This morning on The Score 670 AM, Steve Rosenbloom and Mark Grote had Joe Maddon’s agent Alan Nero on the show. Nero’s offices are based in Chicago, and that has only helped to fuel the fire of the possibility of Maddon coming to Chicago. The podcast should be up on The Score later today, but here are the paraphrased bits from the interview.
- Nero says Maddon was very tied to the Rays organization and community, and when putting the opt-out clause in place, not much was thought of it at the time, it was simply protection from a organizational shake-up (Which of course seemed unlikely at the time). Now as the front-office has made changes, Maddon didn’t want to be bound to a contract that was under market.

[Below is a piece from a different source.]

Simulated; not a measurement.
{"formula": "Na4Fe2O5", "space_group": "P2_1/c", "property": "surface energy and band edges", "of": {"face": "(1 0 0)", "terminations": ["half a plane of O, with Na at 0.37 Å beneath it as cut", "half a plane of O, with Na at 0.45 Å beneath it as cut"]}, "method": {"name": "r²SCAN+U (U = 2.5 eV on Fe) on a slab, with HSE06 for the band edges that are marked so", "program": "dft"}, "notes": ["The cut leaves half of one plane on each side, and a face that ends in a whole plane can have very different values.", "The cut breaks 19.1 Na–O (2.30 to 3.04 Å) and 2.7 Fe–O (1.86 to 1.87 Å) bonds per nm², for the two new faces together.", "The slab's two sides differ, so its energy and stress are their means, and any pair of numbers is in the order of the terminations.", "With a U, the d or f electrons at a face may have several states, and no other was sought.", "The slab is bare and stoichiometric. A learned potential (PET-OMat) chose its cut and starting positions, from which r²SCAN+U relaxed it, with its middle held.", "The remaining notes are on the crystal's structure and ground state.", "In our tests on oxides, the gap in r²SCAN with a U missed measured ones by 0.5 eV on average, and was about as often too wide as too narrow.", "r²SCAN+U can choose the wrong magnetic order, or give one to a crystal that really has none."], "caution": "Some of these results are doubtful; see the notes after them.", "values": {"mean_surface_energy_J_per_m2": null, "ionisation_energy_eV": null, "electron_affinity_eV": null}, "structure": {"cell": {"a": 9.084, "b": 5.669, "c": 12.959, "beta": 118.18}, "sites": [["Na", "4e", 0.1064, 0.1142, 0.1239], ["Na", "4e", 0.2006, 0.5924, 0.0382], ["Na", "4e", 0.3038, 0.0732, 0.9647], ["Na", "4e", 0.3717, 0.6196, 0.8669], ["Fe", "4e", 0.0416, 0.6144, 0.1987], ["Fe", "4e", 0.4557, 0.1589, 0.797], ["O", "4e", 0.0513, 0.2398, 0.9447], ["O", "4e", 0.0807, 0.6697, 0.8213], ["O", "4e", 0.2573, 0.5123, 0.241], ["O", "4e", 0.3903, 0.0645, 0.2025], ["O", "4e", 0.4676, 0.7396, 0.0519]], "relaxed_in": "r²SCAN+U (U = 2.5 eV on Fe)", "starting_structure": "a measured one from the Crystallography Open Database", "slab": {"atoms": 132, "thickness_A": 24.0, "surface_cell": {"a": 5.67, "b": 12.96, "gamma": 90.0}}}, "ground_state": {"method": "r²SCAN+U", "program": "dft", "energy_above_hull_meV_per_atom": 9, "magnetic_order": "antiferromagnetic"}, "notes_on_the_results": {"notes": ["The slab, or the cell that it's set against, may not have kept the crystal's state of spins and orbitals, since the slab has under a quarter of that cell's gap. So its figures are unreliable, and none is given as a value."], "on_the_method": {"known_error": "None applies, since it gives no value."}}, "run_times": {"this_property": ["The learned potential PET-OMat, first guess at the structure, which DFT may not use (44 atoms): 15 s on 4 vCPUs (AMD EPYC).", "The learned potential PET-OMat, screening and relaxations of candidate slabs, 4 runs: from 3.3 min (at most 96 atoms, 1 face) to 16 min (at most 200 atoms, 8 faces) on 16 vCPUs, summing to 28 min.", "r²SCAN+U relaxation in a fixed cell, 10 runs (spin-polarised, cell with vacuum): from 67 s (88 atoms, 6 k-points, 5 steps) to 7.1 min (132 atoms, 8 k-points, 7 steps) on 16 vCPUs, summing to 36 min.", "r²SCAN+U single point, 23 runs (spin-polarised): from 25 s (44 atoms, 6 k-points, cell with vacuum) to 15 min (132 atoms, 8 k-points, cell with vacuum) on 16 vCPUs, summing to 93 min.", "r²SCAN+U single point, 2 runs (132 atoms, 50 k-points, spin-polarised, cell with vacuum): 37 to 41 min each on 32 vCPUs (Intel Xeon).", "r²SCAN+U single point with band energies, 6 runs (spin-polarised): from 38 s (44 atoms, 12 k-points, bands at 1 k-point) to 20 min (132 atoms, 8 k-points, bands at 18 k-points, cell with vacuum) on 16 vCPUs (Intel Xeon), summing to 72 min.", "HSE06 single point, 6 runs (spin-polarised): from 1.7 min (44 atoms, 12 k-points) to 27 min (88 atoms, 6 k-points, cell with vacuum) on 16 vCPUs, summing to 68 min.", "Together these used 121 vCPU-hours.", "These runs were for 6 cuts of its faces together."]}}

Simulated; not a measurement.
{"formula": "C20H18CdN2O10", "space_group": "P-1", "property": "electric field gradients and quadrupole couplings", "method": {"name": "r²SCAN+rVV10", "program": "dft", "known_error": "In our tests on 74 crystals, 83 quadrupole couplings of various elements lay typically 10% from the measured ones, and within 25% four times in five, though small ones can be far off."}, "notes": ["The gradients are for atoms at rest. Vzz is the tensor's principal value of largest size. A coupling is the size of eQVzz/h, for the isotope's tabulated quadrupole moment Q (Stone, IAEA, INDC(NDS)-0833, 2021). A site's number counts its element's sites in the structure's order.", "Our tests had no ²H, and no ¹⁴N in a molecule. Where water or a CH₃, NH₃ or NH₄ group turns, a measured coupling is an average, and can be far smaller.", "The remaining notes are on the crystal's structure and ground state.", "The gap in r²SCAN+rVV10 is typically 20 to 30% too narrow, by our tests."], "caution": "Some of these results are doubtful; see the notes after them.", "structure": {"cell": {"a": 7.815, "b": 8.058, "c": 8.281, "alpha": 84.93, "beta": 71.61, "gamma": 86.08}, "sites": [["N", "2i", 0.4489, 0.7743, 0.6341], ["H", "2i", 0.0658, 0.5992, 0.6165], ["H", "2i", 0.0991, 0.6517, 0.3964], ["H", "2i", 0.2042, 0.3175, 0.703], ["H", "2i", 0.2995, 0.1711, -0.0298], ["H", "2i", 0.3007, 1.0117, 0.0946], ["H", "2i", 0.3419, 0.5198, 0.1814], ["H", "2i", 0.3299, 0.8495, 0.6653], ["H", "2i", 0.3933, 0.6851, 0.8855], ["H", "2i", 0.4909, 0.1402, 0.6194], ["Cd", "1a", 0, 0, 0], ["C", "2i", 0.0426, 0.6076, 0.0325], ["C", "2i", 0.0533, 0.9709, 0.5983], ["C", "2i", 0.0846, 0.5481, 0.4935], ["C", "2i", 0.1283, 0.4435, 0.9842], ["C", "2i", 0.129, 0.9856, 0.4113], ["C", "2i", 0.2506, 0.4352, 0.4485], ["C", "2i", 0.2909, 0.324, 0.5723], ["C", "2i", 0.3662, 0.4355, 0.2815], ["C", "2i", 0.4447, 0.2225, 0.5291], ["C", "2i", 0.4857, 0.6743, 0.758], ["O", "2i", 0.0954, 0.7365, 0.0738], ["O", "2i", 0.1211, 0.9341, 0.717], ["O", "2i", 0.2872, 0.0486, 0.9818], ["O", "2i", 0.2821, 0.3779, 0.9632], ["O", "2i", 0.2827, 0.9681, 0.308]], "relaxed_in": "r²SCAN+rVV10", "starting_structure": "a measured one from the Crystallography Open Database"}, "values": {"sites": {"N": {"Vzz_1e21_V_per_m2": 2.01, "asymmetry": 0.45, "Vzz_axis": "at 89° to the line to its nearest atom, an H", "isotope": "14N", "quadrupole_coupling_size_MHz": 0.993, "highest_NQR_line_MHz": 0.858}, "H1": {"Vzz_1e21_V_per_m2": 2.68, "asymmetry": 0.03, "isotope": "2H", "quadrupole_coupling_size_MHz": 0.186, "highest_NQR_line_MHz": 0.14}, "H2": {"Vzz_1e21_V_per_m2": 2.66, "asymmetry": 0.03, "isotope": "2H", "quadrupole_coupling_size_MHz": 0.184, "highest_NQR_line_MHz": 0.139}, "H3": {"Vzz_1e21_V_per_m2": 2.9, "asymmetry": 0.07, "isotope": "2H", "quadrupole_coupling_size_MHz": 0.2, "highest_NQR_line_MHz": 0.154}, "H4": {"Vzz_1e21_V_per_m2": 2.95, "asymmetry": 0.12, "isotope": "2H", "quadrupole_coupling_size_MHz": 0.204, "highest_NQR_line_MHz": 0.159}, "H5": {"Vzz_1e21_V_per_m2": 3.08, "asymmetry": 0.1, "isotope": "2H", "quadrupole_coupling_size_MHz": 0.213, "highest_NQR_line_MHz": 0.165}, "H6": {"Vzz_1e21_V_per_m2": 2.85, "asymmetry": 0.07, "isotope": "2H", "quadrupole_coupling_size_MHz": 0.197, "highest_NQR_line_MHz": 0.151}, "H7": {"Vzz_1e21_V_per_m2": 2.15, "asymmetry": 0.2, "isotope": "2H", "quadrupole_coupling_size_MHz": 0.148, "highest_NQR_line_MHz": 0.118}, "H8": {"Vzz_1e21_V_per_m2": 2.72, "asymmetry": 0.07, "isotope": "2H", "quadrupole_coupling_size_MHz": 0.188, "highest_NQR_line_MHz": 0.144}, "H9": {"Vzz_1e21_V_per_m2": 2.57, "asymmetry": 0.07, "isotope": "2H", "quadrupole_coupling_size_MHz": 0.178, "highest_NQR_line_MHz": 0.137}, "Cd": {"Vzz_1e21_V_per_m2": -6.93, "asymmetry": 0.3}, "C1": {"Vzz_1e21_V_per_m2": 3.49, "asymmetry": 0.53}, "C2": {"Vzz_1e21_V_per_m2": 3.49, "asymmetry": 0.69}, "C3": {"Vzz_1e21_V_per_m2": -1.15, "asymmetry": 0.73}, "C4": {"Vzz_1e21_V_per_m2": 3.39, "asymmetry": 0.37}, "C5": {"Vzz_1e21_V_per_m2": 3.34, "asymmetry": 0.31}, "C6": {"Vzz_1e21_V_per_m2": 4.15, "asymmetry": 0.15}, "C7": {"Vzz_1e21_V_per_m2": 2.98, "asymmetry": 0.12}, "C8": {"Vzz_1e21_V_per_m2": 3.17, "asymmetry": 0.19}, "C9": {"Vzz_1e21_V_per_m2": -3.6, "asymmetry": 0.75}, "C10": {"Vzz_1e21_V_per_m2": -3.54, "asymmetry": 0.85}, "O1": {"Vzz_1e21_V_per_m2": -11.8, "asymmetry": 0.66, "isotope": "17O", "quadrupole_coupling_size_MHz": 7.33, "highest_NQR_line_MHz": 2.05}, "O2": {"Vzz_1e21_V_per_m2": -10.6, "asymmetry": 0.92, "isotope": "17O", "quadrupole_coupling_size_MHz": 6.53, "highest_NQR_line_MHz": 1.75}, "O3": {"Vzz_1e21_V_per_m2": -10.7, "asymmetry": 0.87, "isotope": "17O", "quadrupole_coupling_size_MHz": 6.65, "highest_NQR_line_MHz": 1.8}, "O4": {"Vzz_1e21_V_per_m2": -12.6, "asymmetry": 0.55, "isotope": "17O", "quadrupole_coupling_size_MHz": 7.78, "highest_NQR_line_MHz": 2.22}, "O5": {"Vzz_1e21_V_per_m2": -12.5, "asymmetry": 0.51, "isotope": "17O", "quadrupole_coupling_size_MHz": 7.76, "highest_NQR_line_MHz": 2.22}}}, "ground_state": {"method": "r²SCAN+rVV10", "program": "dft", "energy_above_hull_meV_per_atom": 238, "magnetic_order": "none"}, "notes_on_the_results": {"notes": ["By Löwdin's projections, N's p orbital along the axis of Vzz holds 1.19 electrons, and the two across it 1.36 each on average. These counts move charge from anions to cations, so they compare only between sites with like neighbours, and to about 0.03 electron. In our tests an imbalance of under 0.2 electron followed the gradient poorly.", "Where the asymmetry is near 1, Vzz's sign and axis say little."]}, "run_times": {"this_property": ["r²SCAN+rVV10 single point with electric field gradients (51 atoms, 80 k-points): 20 s on 16 vCPUs (AMD EPYC).", "r²SCAN+rVV10 single point (51 atoms, 80 k-points): 46 s on 16 vCPUs (AMD EPYC).", "Together these used 18 vCPU-minutes."]}}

- There have been calls coming in, but in reality, there is only one opening in baseball, and that is the Minnesota Twins. Nero didn’t specify who (as he legally cannot), or to what position the teams contacting him are interested in. There was interest in front-office positions though, as Nero mentioned.

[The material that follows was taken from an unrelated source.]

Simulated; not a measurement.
{"formula": "NaCuNpCl6", "space_group": "P-31c", "property": "relaxed structure and formation energy", "method": {"name": "r²SCAN+U+rVV10 (U = 3 eV on Cu)", "program": "dft", "known_error": "On oxides, oxysalts and halides of mono- and divalent Cu in our tests, each left out of the fit of its elements' energies, it missed measured formation enthalpies by 0.02 eV per atom on average."}, "notes": ["A learned potential took the relaxation's first steps, and DFT finished it. No distortion of lower symmetry was looked for, except any that an order of spins or orbitals brings, so the crystal may be unstable against one.", "The values with spin–orbit coupling rest on a further run, with no atom moved and the spins started along c. All the others leave it out. With Pa to Cm we haven't tested the coupling's effect on the formation energy against measurement, and it can differ much between functionals and between programs.", "The hull is built from a list of measured and predicted phases of these elements, in the same method. Most of those were relaxed by a learned potential and then loosely by DFT, which in a few left the potential's cell as it was.", "The energies of the metals with a U, and of O₂, F₂ and Cl₂, each have a shift that is fitted to measured formation enthalpies.", "The formation energy is relative to bcc Na, Cu's fitted energy, α-Np and Cl₂'s fitted energy.", "Our list of phases has no other structure of this formula, so none was compared.", "A partly filled 5f shell has several states in r²SCAN, and a calculation can end in one that is up to 0.1 eV per atom above the lowest, with another gap and another ranking of the magnetic orders.", "The moments on neptunium are the spins alone, without the orbital moment, which opposes the spin and is usually as large or larger. The real moments on neptunium, and their order, may be quite different, or they may vanish.", "Neptunium has no stable isotope, so this crystal is radioactive.", "r²SCAN+U+rVV10 can choose the wrong magnetic order, or give one to a crystal that really has none."], "caution": "Some of these results are doubtful; see the notes after them.", "structure": {"cell": {"a": 6.452, "c": 12.373}, "sites": [["Na", "2b", 0, 0, 0], ["Cu", "2c", "1/3", "2/3", 0.25], ["Np", "2d", "2/3", "1/3", 0.25], ["Cl", "12i", 0.0091, 0.3531, 0.1295]], "relaxed_in": "r²SCAN+U+rVV10 (U = 3 eV on Cu)", "before_relaxation": {"source": "a calculated one from the Alexandria database", "space_group": "P-31c", "cell": {"a": 6.55, "c": 12.856}, "sites": [["Na", "2b", 0, 0, 0], ["Cu", "2c", "1/3", "2/3", 0.25], ["Np", "2d", "2/3", "1/3", 0.25], ["Cl", "12i", 0.0105, 0.3574, 0.1339]]}}, "values": {"formation_energy_eV_per_atom": -1.793, "energy_above_hull_meV_per_atom": 16, "band_gap_eV": 1.1, "gap_is_direct": true, "least_direct_gap_eV": 1.1, "density_g_per_cm3": 3.99, "volume_Å3_per_atom": 24.78, "magnetic_order": "ferromagnetic", "kind_of_order_is_decided_in_this_method": false, "net_moment_μB_per_formula_unit": 3.0, "formation_energy_with_spin_orbit_eV_per_atom": -1.789, "band_gap_with_spin_orbit_eV": 1.05, "dimensions_of_bonding": 3, "is_polar": false, "nearest_neighbours_Å": {"Cu–Cl": 2.54, "Np–Cl": 2.61, "Na–Cl": 2.76}, "neighbours": {"Na": "6 Cl at 2.76 Å [NaCl₆ octahedron]", "Cu": "6 Cl at 2.54 Å [CuCl₆ octahedron]", "Np": "6 Cl at 2.61 Å [NpCl₆ octahedron, angles 86 to 93°]", "Cl": "1 Cu at 2.54 Å, 1 Np at 2.61 Å and 1 Na at 2.76 Å"}, "shortest_distances_of_other_pairs_Å": {"Cu–Np": 3.73}, "lowest_mixture_of_other_formulas": [{"formula": "Cu2NpCl6", "space_group": "P2_1/c", "share_of_atoms": 0.5, "formation_energy_eV_per_atom": -1.501, "structure_is_from": "Alexandria"}, {"formula": "Na2NpCl6", "space_group": "P4_2/mnm", "share_of_atoms": 0.5, "formation_energy_eV_per_atom": -2.116, "structure_is_from": "Alexandria"}], "energy_above_that_mixture_meV_per_atom": 16}, "notes_on_the_results": {"notes": ["The lowest orders that were compared lie within 1 meV per magnetic atom of each other, so in this method the crystal would order only below about 10 K, if at all, unless other pairs of spins couple more strongly.", "Through its 6 Cl, Na shares corners with 6 Cu and 6 Np. Through its 6 Cl, Cu shares edges with 3 Np, and corners with 6 Na. Through its 6 Cl, Np shares edges with 3 Cu, and corners with 6 Na.", "The magnetic order is undecided, since the lowest states are too close to rank with confidence.", "Occupations of the d shells' natural orbitals, out of 1 for each spin, with U = 3 eV on Cu: Cu, 0.99 × 5 in both spins.", "The band gap is direct, at Γ. Both edges of the gap belong to the majority spin. r²SCAN puts the filled 5f levels of neptunium too high and the empty ones too low, so the real gap may be much wider than r²SCAN's, as it was by 1.5 to 2 eV in our tests of three dioxides."]}, "run_times": {"relaxation_and_ground_state": ["The learned potential PET-OMat, first guess at the structure, which DFT may not use (18 atoms): 8 s on 4 vCPUs (Intel Xeon).", "r²SCAN+U+rVV10 single point, 5 runs (18 atoms): from 63 s (18 k-points, spin-polarised, light settings) to 2.6 min (32 k-points, spin-polarised) on 4 vCPUs (Intel Xeon), summing to 7.3 min.", "r²SCAN+U+rVV10 single point, 6 runs (spin-polarised): from 38 s (36 atoms, 9 k-points, light settings) to 82 s (18 atoms, 108 k-points) on 16 vCPUs (Intel Xeon), summing to 6.1 min.", "r²SCAN+U+rVV10 relaxation (18 atoms, 32 k-points, spin-polarised, 6 steps): 98 s on 16 vCPUs (Intel Xeon).", "r²SCAN+U+rVV10 single point with band energies, 3 runs (18 atoms, spin-polarised): from 38 s (18 k-points, bands at 14 k-points) to 80 s (108 k-points, bands at 31 k-points) on 16 vCPUs (Intel Xeon), summing to 2.7 min.", "r²SCAN+U+rVV10+SOC single point with band energies (18 atoms, 18 k-points, bands at 14 k-points): 4.7 min on 16 vCPUs (Intel Xeon).", "Together these used 4.5 vCPU-hours."]}}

- Nero believes Maddon would be interested in the city of Chicago, and that the Cubs are “on the radar”. This is nothing more than speculation based on the fact that Maddon likes the city itself, and said it would be a great city to win in.
- On the possibility of sitting out 2015, it is feasible. Nero referenced a former client, Lou Piniella, who sat a season out and worked as an analyst before, coincidentally, taking the Cubs job.
It’s very difficult to read much into Nero’s comments. He’s not really at liberty to discuss much, and is trying to be respectful of all parties involved. It was not an easy decision for Maddon to leave the Rays, as he was deeply ingrained in the community, and had been very successful in a small-market.
Everything in the Maddon to the Cubs fairytale is speculation right now. But one thing to consider is several of the possible “suitors’ for his services have publicly said they are not interested, or will not pursue him. The Cubs however, have not made such a statement, or given any votes of confidence for Rick Renteria.
In my opinion, this is nothing against Renteria, as he fared very well in the second-half with a team of rookies, who lost two-fifths of it’s rotation at the trade deadline. But this may be a once in a lifetime chance. In 2003, when the Red Sox hired Terry Francona, Maddon was a close second. Last year, Maddon’s right-hand man Dave Martinez was in the running for the Cubs job. Theo Epstein has been close to hiring each of them before, and now the chance of a combo deal with a young club ready to break out?
I think this has to get done. Make it so Theo.